Modernizing MLOps at understand.ai with ClearML

At understand.ai, we develop ML-based software to automate data labeling. Our work involves building and maintaining numerous models, which require regular updates and fine-tuning to meet our customers' specific needs. Optimizing our ML operations directly enhances the efficiency of bringing top-performing models to production.

What We Had Before

Our previous system relied on a Kubernetes cluster with a Kubeflow deployment to handle training and other data preprocessing steps on remote GPU machines. Since our operations are almost entirely Cloud-based, and Kubernetes is a cornerstone of our infrastructure, this setup initially made sense. Dataset and model management were based on an in-house solution, with data stored in buckets. We lacked a proper model registry as such, relying instead on individuals’ knowledge to find the right models—hardly an ideal situation.

While the system worked, it was cumbersome and challenging to maintain. Eventually, issues with incompatible Kubernetes and Kubeflow versions forced us to abandon the setup. Using Kubernetes for training also required a significant amount of engineering time for cluster maintenance and deeper expertise in Kubernetes within the MLOps team.

We quickly implemented an interim solution based on our own tooling, but for ML engineers, this didn’t provide a smooth development experience. It became clear we needed to modernize our MLOps tooling. And so the search for new tooling began.

The Search for a Solution

After thorough discussions within the team and gathering our requirements, we shortlisted a handful of tools for evaluation. Key features we prioritized included seamless job execution on remote Cloud machines, i.e., good Cloud integration, support for running complex pipelines on remote systems, and the usual MLOps tooling features such as experiment tracking and a model registry.

We compared tools ranging from fully-featured MLOps platforms to specialized tools requiring a chain of integrations. However, the benefits of having a single, fully-featured MLOps tool quickly stood out.

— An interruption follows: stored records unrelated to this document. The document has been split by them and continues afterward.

DFT-r2SCAN gives the (10-11) surface of CrN2 (P63/mmc) (no spin) (remark: may be polar) an E_surf of 2.79 J/m^2. DFT-r2SCAN predicts that the (10-1) facet of SrNiPdBi2 (P21/m) (no spin) has an E_surf of 0.73 J/m^2. DFT-r2SCAN gives the (111) facet of AgAsF6 (Fm-3m) an E_surf of 0.11 J/m^2. r²SCAN+rVV10 gives the (10-19) facet of Cu6I5Br (P3m1) (remark: perhaps lowered by a distortion) an E_surf of 0.20 J/m^2. r²SCAN+rVV10 predicts that the (11-20) facet of Cd5Te4Se (P3m1) has an E_surf of 0.33 J/m^2. DFT-r2SCAN gives the (001) facet of ZnBeSi2N4 (Pc) an E_surf of 2.31 J/m^2. DFT-r2SCAN gives the (101) facet of BaTi(PO4)2 (C2/m) an E_surf of 0.64 J/m^2. r²SCAN+U predicts that the (100) facet of Ni2SiO4 spinel has an E_surf of 1.62 J/m^2. DFT-r2SCAN predicts that the (331) surface of Mg6Ni16As7 (Fm-3m) (no spin) has an E_surf of 1.32 J/m^2. DFT-r2SCAN predicts that the (310) facet of Ba2O(SO4) (C2/m) has an E_surf of 0.37 J/m^2. DFT-r2SCAN gives the (10-1) surface of Na2Te4O9 (P-1) an E_surf of 0.31 J/m^2. DFT-r2SCAN predicts that the (110) facet of LiAlTiO4 (Imma) has an E_surf of 1.15 J/m^2. r²SCAN+rVV10 gives the (011) facet of K2Ag2SnSe4 (P2/c) an E_surf of 0.39 J/m^2. DFT-r2SCAN predicts that the (311) surface of HfNi5 (F-43m) has an E_surf of 2.45 J/m^2. DFT-r2SCAN gives the (20-1) facet of LaNiGa (P21/c) (no spin) an E_surf of 1.09 J/m^2. DFT-r2SCAN predicts that the (100) facet of SnIrO4 (Cmmm) has an E_surf of 1.19 J/m^2. DFT-r2SCAN predicts that the (010) facet of CaNiGa2 (Cmcm) (no spin) has an E_surf of 0.89 J/m^2. DFT-r2SCAN gives the (110) facet of Ag3Ni4ScO12 (Im-3) an E_surf of 1.15 J/m^2. DFT-r2SCAN gives the (110) facet of La4AuIn12 (Im-3m) an E_surf of 0.80 J/m^2. DFT-r2SCAN predicts that the (001) surface of Sr4V3O10 (I4/mmm) has an E_surf of 0.71 J/m^2. r²SCAN+rVV10 gives the (010) facet of Ca2BiO2(AsO4) (Cmc21) an E_surf of 0.77 J/m^2. DFT-r2SCAN predicts that the (1-12) surface of Ni6Pt5 (P1) has an E_surf of 1.77 J/m^2. DFT-r2SCAN predicts that the (010) facet of Ca2Rh5B4 (Fmmm) has an E_surf of 1.63 J/m^2. DFT-r2SCAN gives the (010) facet of Mg2Pt4Si3 (Cmce) an E_surf of 1.19 J/m^2. DFT-r2SCAN predicts that the (11-21) facet of Ti6O (P-31c) has an E_surf of 2.26 J/m^2. DFT-r2SCAN gives the (112) facet of Pd5InSi (P4/mmm) an E_surf of 1.45 J/m^2. r²SCAN+rVV10 gives the (131) facet of Dy3GaS6 (Cmc21) an E_surf of 0.86 J/m^2. DFT-r2SCAN predicts that the (101) facet of La3CoCu (P-1) (no spin) has an E_surf of 0.71 J/m^2. DFT-r2SCAN predicts that the (0001) facet of Li2Mg3Si2 (R3m) has an E_surf of 0.57 J/m^2. DFT-r2SCAN predicts that the (110) facet of KNiTiS3 (P21/m) has an E_surf of 0.39 J/m^2. DFT-r2SCAN gives the (221) facet of Mn3Co (Cmcm) an E_surf of 1.98 J/m^2. DFT-r2SCAN predicts that the (001) facet of La3Pd2Ge2 (Immm) has an E_surf of 0.60 J/m^2.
crystal & symmetry & method & K$_0$ [GPa] & measured \\
\hline
titanium tantalum oxide (TiTaO$_4$) & I4$_1$md, tetragonal & r2SCAN+U & 225 & - \\
Hf3MnRuAlO & F-43m & r2SCAN & 163 & - \\
potassium niobium oxide (K$_2$Nb$_4$O$_{11}$) & P$\bar{1}$, triclinic & r2SCAN & 169 & - \\
radium silver antimonide (RaAgSb) & P6$_3$/mmc, hexagonal & r2SCAN+rVV10 & 44 & - \\
cobalt boride (Co$_3$B) & I$\bar{4}$, tetragonal & r2SCAN & 251 & - \\
barium vanadium oxide (BaVO$_3$) & P6$_3$/mmc, hexagonal & r2SCAN & 150 & - \\
cobalt nickel platinum hydride (Co$_4$Ni$_7$PtH) & P4/mmm, tetragonal & r2SCAN & 221 & - \\
SbO$_2$ & P$\bar{1}$, triclinic & r2SCAN & 61 & SbO2 (C2/c): bulk modulus 105 GPa (powder, 296 K, synchrotron XRD in a diamond anvil cell) \\
Sc2Te3 & Fddd & r2SCAN & 39 & - \\
rhenium nitride (ReN$_2$) & C2/m, monoclinic & r2SCAN & 395 & - \\
vanadium oxide (V$_2$O$_3$) & Fddd, orthorhombic & r2SCAN & 147 & V2O3 (R-3c): bulk modulus 197 GPa (powder, synchrotron X-ray diffraction in helium to 18.9 GPa) \\
strontium calcium lead oxide (Sr$_2$CaPbO) & P4/mmm, tetragonal & r2SCAN & 50 & - \\
manganese platinum boride (MnPt$_2$B) & R3m, rhombohedral & r2SCAN & 188 & - \\
Ba$_4$As$_2$Te & P$\bar{4}$, tetragonal & r2SCAN+rVV10 & 33 & - \\
bismuth ruthenium oxide (BiRuO$_4$) & P2/c, monoclinic & r2SCAN & 138 & - \\
K2TeSe3 & P21/c & r2SCAN+rVV10 & 16 & - \\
DFT results

In₅PBi₂Sb₂ (space group R3m), in the Ga₅PBi₂Sb₂ lattice | DFT (LDA) | average DOS within approximately ±0.2 eV of the Fermi level 0.062 states/eV per atom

ClearML Integration with GCP via Autoscaler

ClearML integrates really well with Cloud environments through its Autoscaler feature. Launching a remote machine with whatever GPU you desire now takes just four lines of code. While initial configuration of the Autoscaler and queues is required, once set up, it is plain sailing.

To illustrate, imagine you’re an ML engineer with a training script in a repo. You want to experiment with parameters, datasets, and architectures, and you want to run the script with a GPU - but your local machine doesn’t have one. With ClearML, you can push your script as a ClearML task in a few lines of code. Your local environment is reproduced on the remote machine, complete with the repo, the specific commit you’re working on, and even uncommitted changes logged and re-applied. ClearML's Autoscaler has made it very easy to run model training on the Cloud.

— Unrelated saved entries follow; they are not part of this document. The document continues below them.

First-principles data

TaRh2Ni (space group I4/mmm), (100) surface, 5.8 Å film by MACE-MPA-0 (machine-learned potential) -> γ_surf 2.33 J/m²
AlNiSc2(110) surface (space group P4/mmm), 9.1 Å film by SevenNet-0 (machine-learned potential) -> γ_surf 1.20 J/m²
Br5InNa4(110) surface (space group I4/m), 13.5 Å film by PBEsol -> γ_surf 0.23 J/m²
PdCo2Ge2 (space group P4/mbm), (101) surface, 8.8 Å film by r2SCAN (remark: doubtful) -> γ_surf 1.33 J/m²
BiSc2Te(11-20) surface (space group R-3m), 6.2 Å film by BEEF-vdW -> γ_surf 0.79 J/m²
BaMn3As3 (space group P63/m), (0001) surface, 10.2 Å film by optB88-vdW (remark: doubtful: it includes the strain energy of another functional's geometry) -> γ_surf 1.09 J/m²
In4Sc5Zr(101) surface (space group P4/mmm), 9.7 Å film by HSE06 (remark: doubtful: it includes the strain energy of another functional's geometry) -> γ_surf 1.36 J/m²
MgSnYb(10-10) surface (space group P-62m), 6.5 Å film by PBEsol -> γ_surf 1.10 J/m²
BiCa2Pd2(100) surface (space group C2/c), 19.4 Å film by vdW-DF3-opt1 (remark: doubtful: it includes the strain energy of another functional's geometry) -> γ_surf 0.92 J/m²
orthorhombic perovskite zinc metagermanate(001) surface, 5.0 Å film by PET-OMAD-S (machine-learned potential) -> γ_surf 1.14 J/m²
Ag5AuZn6(010) surface (space group Cmmm), 19.7 Å film by PBEsol -> γ_surf 1.07 J/m²
GaMn2V(110) surface (space group Fm-3m), 4.1 Å film by LDA+SOC (remark: doubtful: it includes the strain energy of another functional's geometry) -> γ_surf 2.51 J/m²
Ni3Ge2 (space group R-3m), (10-11) surface, 8.3 Å film by LDA (remark: doubtful: it includes the strain energy of another functional's geometry) -> γ_surf 1.77 J/m²
KLaNaNbO5(100) surface (space group P4/nmm), 5.8 Å film by HSE06 -> γ_surf 0.79 J/m²
AuScSn(10-10) surface (space group P63mc), 7.8 Å film by AM05 (remark: doubtful: it includes the strain energy of another functional's geometry) -> γ_surf 1.50 J/m²
TaNiP (space group Pnma), (100) surface, 9.1 Å film by PBEsol -> γ_surf 2.75 J/m²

Experimenting effortlessly with ClearML Integration

Additionally, remote machines are automatically shut down after a period of inactivity, so your manager doesn't need to worry about unnecessary costs. Using the Autoscaler means that we no longer need to maintain a dedicated Kubernetes cluster for training tasks, freeing up engineering resources and reducing complexity.

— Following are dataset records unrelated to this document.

Computed values

ZrGe2 (010) [Cmcm]/InAs (100) [F-43m] by r2SCAN+rVV10 => shortest interfacial contact distance 2.63 angstrom, interfacial dipole -1.87 eV
Pm-3m TmTl(110) on P21/m HfS3(001) by r2SCAN+rVV10 => shortest interfacial contact distance 2.79 angstrom, interfacial dipole -0.709 eV
PaAs (100) [Fm-3m]/CuAlO2 (10-10) [P63/mmc] by r2SCAN+rVV10 => shortest interfacial contact distance 2.22 angstrom, interfacial dipole -0.496 eV
KGa3 (112) [I-4m2]/Si (100) [Fd-3m] by r2SCAN+rVV10 => shortest interfacial contact distance 2.43 angstrom, interfacial dipole -1.28 eV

DFT results

crystal, symmetry, theory, enthalpy of formation [eV atom⁻¹], lab value
orthorhombic Cu7 Ge1, Pmmn, r2SCAN, 0.01, -
triclinic F48 Pb7 Rb24 Sn1, P-1, r2SCAN, -2.75, -
monoclinic F3 Ga4 Ge2 H1 O9, Pc, r2SCAN, -2.12, -
orthorhombic ordered Hf0.4Ti0.6SnO3, Pmm2, r2SCAN, -2.52, -
3R-MoS2, -, r2SCAN+rVV10, -0.99, MoS2 (P63/mmc): formation enthalpy = -275.4 kJ/mol (298 K)
hexagonal Ag2 La1 Mg3, P6/mmm, r2SCAN+rVV10, -0.21, -
tetragonal Be2 Zn1 Zr2, P4/mbm, r2SCAN, -0.27, -
Zr2TaB6, P6/mmm, r2SCAN, -0.94, -
monoclinic Mg1 O10 V4, P21/m, r2SCAN, -2.61, -
cubic W31 Zr1, Fm-3m, r2SCAN, 0.01, -
orthorhombic Hg1 Na2 Te2, Ibam, optB86b-vdW, -0.59, -
Th2Zn17-type Sm2Fe15Al2, R-3m, r2SCAN, -0.01, -
Hf5ZrN5, C2/m, r2SCAN, -1.75, -
brownmillerite Sr2In2O5, -, HSE06, -2.15, -
monoclinic Mn5 Si1, C2/m, r2SCAN, -0.13, -
NaSr15Cu8O24, C2, r2SCAN+U, -2.30, -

Model Debugging with ClearML Session

While pushing scripts to remote machines is convenient, debugging them can be tricky. This is where the ClearML Session feature really shines. It’s a command-line tool with various modes, one of which is debug mode - you should check it out. By providing an existing task ID, ClearML recreates the task’s environment on a remote machine. Instead of running the script, it installs a running VSCode server, giving you a full-fledged IDE to edit and debug code as if working locally - except now it’s running in the Cloud. This feature is incredibly powerful and effortless to use. It has become a go-to tool for our team.

User-Oriented MLOps Philosophy

As I see it, the purpose of MLOps is to make it as easy as possible for engineers to run training experiments, debug, and deploy models. ML engineers should be free to focus on the details of Machine Learning rather than the infrastructure behind it. The process should be frictionless, efficient in any resource you care about, standardized, and scalable. Any engineer should be able to join any project and quickly understand the code structure and how to run the models. Information should be standardized and easily accessible to everyone.

ClearML has significantly helped our team reduce friction in developing and deploying models and has standardized our processes along the way.